The birds their quire apply; airs, vernal airs,
Breathing the smell of field and grove attune,
The trembling leaves, while universal Pan,
Knit with the Graces and the Hours in dance,
Led on the eternal Spring.
Pope in his grounds at Twickenham, and Shenstone in his garden farm of
the Leasowes, taught their countrymen to understand how much taste and
refinement of soul may be connected with the laying out of gardens and
the cultivation of flowers. I am sorry to learn that the famous retreats
of these poets are not now what they were. The lovely nest of the little
Nightingale of Twickenham has fallen into vulgar hands. And when Mr.

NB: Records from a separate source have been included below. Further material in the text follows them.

Learned estimates of DFT results for materials that may not exist (not calculations)

ML-DFT (r2SCAN) run on Al10Fe4Ga12Sr5 (space group P3) finished: bulk modulus = 64 GPa
ML-DFT (r2SCAN) run on Hf3ZrSn2N2 (space group P-31m), (2-1-12) surface finished: work function = 3.65 eV
ML-r2SCAN with HSE06 band edges run on PtSn/N-terminated diamond(001) interface (remark: this method failed a lab check) finished: electron barrier = 3.32 eV
ML-r2SCAN+rVV10 run on In2TeZn (space group R-3m) finished: predicted band gap = 0.00 eV
ML-DFT (r2SCAN) run on Mg2CrTi3S8 (space group P21/m), neutral S vacancy, S-rich finished: formation energy = 3.41 eV
ML-r2SCAN with HSE06 band edges run on half-Heusler PtSbTb, Ge replacing Sb, growth conditions most conducive to defect formation (remark: further charges may be stable) finished: formation energy with Fermi level in mid gap = 0.08 eV
ML-DFT (r2SCAN) run on (0001)-oriented BaGeSn surface (space group P-3m1) finished: work function = 1.71 eV
ML-r2SCAN+rVV10 run on amorphous As58Ag9Se33 (remark: a learned potential made the glass) finished: formation energy = 0.06 eV/atom
ML-DFT (r2SCAN) run on W with Pd in solid solution (500 K) finished: free energy of segregation to grain boundaries = -1.52 eV
ML-r2SCAN+U+rVV10 run on Co3F16O8Ru2Se2 (space group I4/mmm) finished: formation energy = -1.65 eV/atom
ML-DFT (r2SCAN) run on amorphous SiO2/HfO2 stack with an oxide layer whose cations are 50% molybdenum and 50% phosphorus (remark: a learned potential made the glass; this method failed a lab check; the HfO2 is largely crystalline) finished: threshold shift = -0.358 V
ML-r2SCAN with hybrid band edges run on amorphous Hf0.8Ge0.2O2 on Si3Ge (remark: a learned potential made the glass; this method failed a lab check) finished: electron barrier = 1.73 eV
ML-r2SCAN with HSE06's shift run on non-crystalline Hf-Ti-Lu-O (cation ratio Hf:Ti:Lu = 40:38:22) (remark: a learned potential made the glass; this method failed a lab check) finished: predicted Tauc gap = 4.31 eV
ML-DFT (r2SCAN) run on amorphous La64Si32Ta4 oxynitride with 14% N (remark: a learned potential made the glass) finished: formation energy = -3.16 eV/atom
ML-r2SCAN+rVV10 run on amorphous Zr59W41 oxide (remark: a learned potential made the glass) finished: Young's modulus = 77 GPa
ML-DFT (r2SCAN) run on ordered ZnSiAs1.5P0.5 (space group C2), at 300 kelvin finished: isotopically pure lattice thermal conductivity = 21.6 W/(m K)
an ML model of a dielectric-dependent hybrid + spin-orbit coupling run on PbTiO3/LaAlO3 on LSAT(001) (remark: this method failed a lab check) finished: hole barrier from the first layer into the second = 1.29 eV
ML-DFT (r2SCAN) run on CsSc(SeO4)2 (space group C2/m) finished: static dielectric constant = 7.9
ML-r2SCAN with HSE06 band edges run on Ca2WMoO8 (space group I-4), Sn on Ca's site, in the growth that favours it most (remark: further charges may be stable) finished: formation energy with Fermi level in mid gap = 0.50 eV
ML-r2SCAN+U run on CaGe3HMn3O11 (space group P2_13) (remark: without LO-TO splitting) finished: highest zone-center phonon frequency = 1743 cm-1
ML-HSE06 on a learned potential's paths run on O15Sr5Ta4 (space group P-3m1), migration of the Sr vacancy, ion charge: 2, path: the easiest finished: migration barrier = 0.70 eV
ML-HSE06 + spin-orbit coupling run on junction between GaAsSb (Sb fraction 0.625) and GaAsSb (Sb fraction 0.125) on InP(001) (remark: this method failed a lab check) finished: hole barrier from the first layer into the second = 0.25 eV
ML-r2SCAN with HSE06 band edges run on WN/Ge(001) interface (remark: this method failed a lab check) finished: electron barrier = 0.48 eV
ML-DFT (r2SCAN) run on (10-12)-oriented B2Ni7Tm3 surface (space group P6_3/mmc) finished: work function = 3.63 eV
ML-r2SCAN on a learned potential's paths run on O3PbSi (space group P4mm), migration of the O vacancy, ion charge: -2, path: the easiest finished: migration barrier = 0.69 eV
ML-DFT (r2SCAN) run on MnO4W (space group I4_1/a) finished: electronic permittivity by r2SCAN = 4.78
ML-r2SCAN+U run on (10-1)-oriented CaF4Mn surface (space group C2/c), from the bulk band edges finished: ionization energy = 5.98 eV
ML-r2SCAN+rVV10 run on β-YF3-type YF3(111)/Ag(001) interface (remark: this method failed a lab check) finished: work of separation = 0.49 J/m²
ML-r2SCAN with HSE06's shift run on amorphous Si78Ti22 oxide (remark: a learned potential made the glass; this method failed a lab check) finished: predicted Tauc gap = 4.97 eV
ML-r2SCAN with HSE06 band edges run on SSeW (space group R3m), interstitial Se (remark: further charges may be stable) finished: transition level above valence band (+1/0) = 0.05 eV
ML-r2SCAN with hybrid band edges run on amorphous La0.5Ti0.5O1.5N0.17 on monolayer MoS2 (remark: a learned potential made the glass; this method failed a lab check) finished: electron barrier = 2.53 eV
ML-HSE06 + spin-orbit coupling run on junction between In0.5625Al0.0625Ga0.375As and AlGaAs (Al fraction 0.875) on AlAs(001) (remark: this method failed a lab check) finished: electron barrier from the first layer into the second = 0.57 eV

Loudon visited (in 1831) the once beautiful grounds of Shenstone, he
"found them in a state of indescribable neglect and ruin."
Pope said that of all his works that of which he was proudest was his
garden. It was of but five acres, or perhaps less, but to this he is
said to have given a charming variety. He enumerates amongst the friends
who assisted him in the improvement of his grounds, the gallant Earl of
Peterborough "whose lightnings pierced the Iberian lines."

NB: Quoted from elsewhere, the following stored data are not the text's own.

formula  method  remark  result
Ba0.5Ca0.5Sn0.5Ti0.5O3/BaTiO3 on SrTiO3(001)  an ML model of a dielectric-dependent hybrid with spin–orbit coupling  this method failed a lab check  VBO (Ba0.5Ca0.5Sn0.5Ti0.5O3 relative to BaTiO3) -0.77 eV
β-Al0.25In0.25Ga1.5O3–β-Ga0.75Al1.25O3 heterointerface on a (−201) β-In0.25Ga1.75O3 substrate  an ML model of a dielectric-dependent hybrid with spin–orbit coupling  this method failed a lab check  VBO (β-Al0.25In0.25Ga1.5O3 relative to β-Al1.25Ga0.75O3) 0.32 eV
Pb0.5Ba0.5HfO3–AgNbO3 heterointerface on a (001) BaSn0.5Ti0.5O3 substrate  an ML model of a dielectric-dependent hybrid with spin–orbit coupling  this method failed a lab check  VBO (Ba0.5Pb0.5HfO3 relative to AgNbO3) -0.20 eV
Sr0.5Pb0.5Hf0.5Sn0.5O3–KNb0.25Ta0.75O3 heterointerface on a (001) LaAl0.75Sc0.25O3 substrate  an ML model of a dielectric-dependent hybrid with spin–orbit coupling  this method failed a lab check  VBO (Sr0.5Pb0.5Hf0.5Sn0.5O3 relative to KTa0.75Nb0.25O3) 1.05 eV
β-In0.25Ga1.75O3/β-Al1.5Ga0.5O3 on β-Ga2O3(001)  an ML model of a dielectric-dependent hybrid with spin–orbit coupling  this method failed a lab check  VBO (β-In0.25Ga1.75O3 relative to β-Al1.5Ga0.5O3) 0.28 eV
β-Al0.25In0.25Ga1.5O3–β-Ga1.25Al0.75O3 heterointerface on a (010) β-In0.25Ga1.75O3 substrate  an ML model of a dielectric-dependent hybrid with spin–orbit coupling  this method failed a lab check  VBO (β-Al0.25In0.25Ga1.5O3 relative to β-Al0.75Ga1.25O3) -0.03 eV
Pb0.5Sr0.5SnO3–Ba0.5Sr0.5Zr0.25Hf0.75O3 heterointerface on a (001) PrScO3 substrate  an ML model of a dielectric-dependent hybrid with spin–orbit coupling  this method failed a lab check  VBO (Sr0.5Pb0.5SnO3 relative to Ba0.5Sr0.5Zr0.25Hf0.75O3) 0.94 eV
BaTiO3–Sr0.5Pb0.5Hf0.75Ge0.25O3 heterointerface on a (001) SrTiO3 substrate  an ML model of a dielectric-dependent hybrid with spin–orbit coupling  this method failed a lab check  VBO (BaTiO3 relative to Sr0.5Pb0.5Hf0.75Ge0.25O3) -0.57 eV
β-AlGa0.75In0.25O3–β-Al1.25In0.5Ga0.25O3 heterointerface on a (010) β-Al0.75In0.5Ga0.75O3 substrate  an ML model of a dielectric-dependent hybrid with spin–orbit coupling  this method failed a lab check  VBO (β-AlIn0.25Ga0.75O3 relative to β-Al1.25In0.5Ga0.25O3) 0.09 eV
Ba0.5Sr0.5Sn0.5Ge0.5O3–PbTiO3 heterointerface on a (001) Ba0.5Sr0.5TiO3 substrate  an ML model of a dielectric-dependent hybrid with spin–orbit coupling  this method failed a lab check  VBO (Ba0.5Sr0.5Sn0.5Ge0.5O3 relative to PbTiO3) -1.40 eV
Ba0.5Sr0.5HfO3/SrSnO3 on Ba0.5Pb0.5HfO3(001)  an ML model of a dielectric-dependent hybrid with spin–orbit coupling  this method failed a lab check  VBO (Ba0.5Sr0.5HfO3 relative to SrSnO3) 0.11 eV
β-In0.5Al0.5GaO3–β-Ga1.75Al0.25O3 heterointerface on a (001) β-Al0.25In0.5Ga1.25O3 substrate  an ML model of a dielectric-dependent hybrid with spin–orbit coupling  this method failed a lab check  VBO (β-Al0.5In0.5GaO3 relative to β-Al0.25Ga1.75O3) 0.11 eV
β-Al0.25In0.25Ga1.5O3/β-Al1.5In0.25Ga0.25O3 on β-Al0.75Ga1.25O3(001)  an ML model of a dielectric-dependent hybrid with spin–orbit coupling  this method failed a lab check  VBO (β-Al0.25In0.25Ga1.5O3 relative to β-Al1.5In0.25Ga0.25O3) 0.32 eV
β-Al0.25In0.5Ga1.25O3–β-AlGa0.5In0.5O3 heterointerface on a (010) β-AlIn0.25Ga0.75O3 substrate  an ML model of a dielectric-dependent hybrid with spin–orbit coupling  this method failed a lab check  VBO (β-Al0.25In0.5Ga1.25O3 relative to β-AlIn0.5Ga0.5O3) 0.19 eV
NaNbO3–BiInO3 heterointerface on a (001) LaScO3 substrate  an ML model of a dielectric-dependent hybrid with spin–orbit coupling  this method failed a lab check  VBO (NaNbO3 relative to BiInO3) -0.50 eV
β-Ga1.75Al0.25O3–β-Al0.75In0.5Ga0.75O3 heterointerface on a (−201) β-Al0.5In0.25Ga1.25O3 substrate  an ML model of a dielectric-dependent hybrid with spin–orbit coupling  this method failed a lab check  VBO (β-Al0.25Ga1.75O3 relative to β-Al0.75In0.5Ga0.75O3) -0.27 eV
SrSn0.25Zr0.75O3–NaSbO3 heterointerface on a (001) Ba0.5Pb0.5TiO3 substrate  an ML model of a dielectric-dependent hybrid with spin–orbit coupling  this method failed a lab check  VBO (SrZr0.75Sn0.25O3 relative to NaSbO3) 0.15 eV
β-Al1.25In0.25Ga0.5O3–β-Al0.5In0.25Ga1.25O3 heterointerface on a (−201) β-AlIn0.25Ga0.75O3 substrate  an ML model of a dielectric-dependent hybrid with spin–orbit coupling  this method failed a lab check  VBO (β-Al1.25In0.25Ga0.5O3 relative to β-Al0.5In0.25Ga1.25O3) -0.29 eV
LaInO3–Pb0.5Ba0.5SnO3 heterointerface on a (001) PbHf0.75Sn0.25O3 substrate  an ML model of a dielectric-dependent hybrid with spin–orbit coupling  this method failed a lab check  VBO (LaInO3 relative to Ba0.5Pb0.5SnO3) 0.17 eV
Sr0.5Ba0.5TiO3–Ag0.5K0.5NbO3 heterointerface on a (001) LaAl0.25In0.75O3 substrate  an ML model of a dielectric-dependent hybrid with spin–orbit coupling  this method failed a lab check  VBO (Ba0.5Sr0.5TiO3 relative to K0.5Ag0.5NbO3) -0.05 eV
Bi0.5La0.5LuO3–LaScO3 heterointerface on a (001) NdScO3 substrate  an ML model of a dielectric-dependent hybrid with spin–orbit coupling  this method failed a lab check  VBO (La0.5Bi0.5LuO3 relative to LaScO3) 0.96 eV
PbTi0.25Hf0.75O3–KNbO3 heterointerface on a (001) BaTiO3 substrate  an ML model of a dielectric-dependent hybrid with spin–orbit coupling  this method failed a lab check  VBO (PbHf0.75Ti0.25O3 relative to KNbO3) 0.83 eV
SrHf0.75Zr0.25O3–Bi0.5Y0.5ScO3 heterointerface on a (001) PrScO3 substrate  an ML model of a dielectric-dependent hybrid with spin–orbit coupling  this method failed a lab check  VBO (SrZr0.25Hf0.75O3 relative to Y0.5Bi0.5ScO3) -1.39 eV
β-Al1.25In0.5Ga0.25O3/β-Al1.25Ga0.75O3 on β-Al0.5Ga1.5O3(001)  an ML model of a dielectric-dependent hybrid with spin–orbit coupling  this method failed a lab check  VBO (β-Al1.25In0.5Ga0.25O3 relative to β-Al1.25Ga0.75O3) 0.20 eV
NaSbO3/KTa0.75Nb0.25O3 on KTa0.25Nb0.75O3(001)  an ML model of a dielectric-dependent hybrid with spin–orbit coupling  this method failed a lab check  VBO (NaSbO3 relative to KTa0.75Nb0.25O3) -0.41 eV
β-Al0.25In0.25Ga1.5O3–β-Al1.5In0.25Ga0.25O3 heterointerface on a (001) β-Al1.5In0.5O3 substrate  an ML model of a dielectric-dependent hybrid with spin–orbit coupling  this method failed a lab check  VBO (β-Al0.25In0.25Ga1.5O3 relative to β-Al1.5In0.25Ga0.25O3) 0.32 eV
β-AlGaO3–β-In0.25Al0.75GaO3 heterointerface on a (010) β-Al0.5Ga1.5O3 substrate  an ML model of a dielectric-dependent hybrid with spin–orbit coupling  this method failed a lab check  VBO (β-AlGaO3 relative to β-Al0.75In0.25GaO3) -0.04 eV
Y0.5Bi0.5ScO3/BiYO3 on LaGaO3(001)  an ML model of a dielectric-dependent hybrid with spin–orbit coupling  this method failed a lab check  VBO (Y0.5Bi0.5ScO3 relative to BiYO3) -0.18 eV
β-In0.5Al1.5O3–β-Al0.25In0.5Ga1.25O3 heterointerface on a (−201) β-Ga2O3 substrate  an ML model of a dielectric-dependent hybrid with spin–orbit coupling  this method failed a lab check  VBO (β-Al1.5In0.5O3 relative to β-Al0.25In0.5Ga1.25O3) -0.44 eV
LaLu0.5Al0.5O3–Sr0.5Ba0.5HfO3 heterointerface on a (001) KTaO3 substrate  an ML model of a dielectric-dependent hybrid with spin–orbit coupling  this method failed a lab check  VBO (LaAl0.5Lu0.5O3 relative to Ba0.5Sr0.5HfO3) 0.68 eV
SrTi0.5Zr0.5O3–BiLuO3 heterointerface on a (001) SrTiO3 substrate  an ML model of a dielectric-dependent hybrid with spin–orbit coupling  this method failed a lab check  VBO (SrZr0.5Ti0.5O3 relative to BiLuO3) -1.39 eV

Know, all the distant din that world can keep,
Rolls o'er my grotto, and but soothes my sleep.
There my retreat the best companions grace
Chiefs out of war and statesmen out of place.
There St. John mingles with my friendly bowl
The feast of reason and the flow of soul;
And he whose lightnings pierced the Iberian lines
Now forms my quincunx and now ranks my vines;
Or tames the genius of the stubborn plain
Almost as quickly as he conquered Spain.
Frederick Prince of Wales took a lively interest in Pope's tasteful
Tusculanum and made him a present of some urns or vases either for his
"laurel circus or to terminate his points." His famous grotto, which he
is so fond of alluding to, was excavated to avoid an inconvenience. His
property lying on both sides of the public highway, he contrived his
highly ornamented passage under the road to preserve privacy and to
connect the two portions of his estate.
The poet has given us in one of his letters a long and lively
description of his subterranean embellishments. But his verse will live
longer than his prose. He has immortalized this grotto, so radiant with
spars and ores and shells, in the following poetical inscription:--
Thou, who shalt stop, where Thames' translucent wave
Shines a broad mirror through the shadowy cave,
Where lingering drops from mineral roofs distil,
And pointed crystals break the sparkling rill,
Unpolished gems no ray on pride bestow,
And latent metals innocently glow,
Approach! Great Nature studiously behold,
And eye the mine without a wish for gold
Approach--but awful! Lo, the Egerian grot,
Where, nobly pensive, ST JOHN sat and thought,
Where British sighs from dying WYNDHAM stole,
And the bright flame was shot thro' MARCHMONT'S soul;
Let such, such only, tread this sacred floor
Who dare to love their country, and be poor.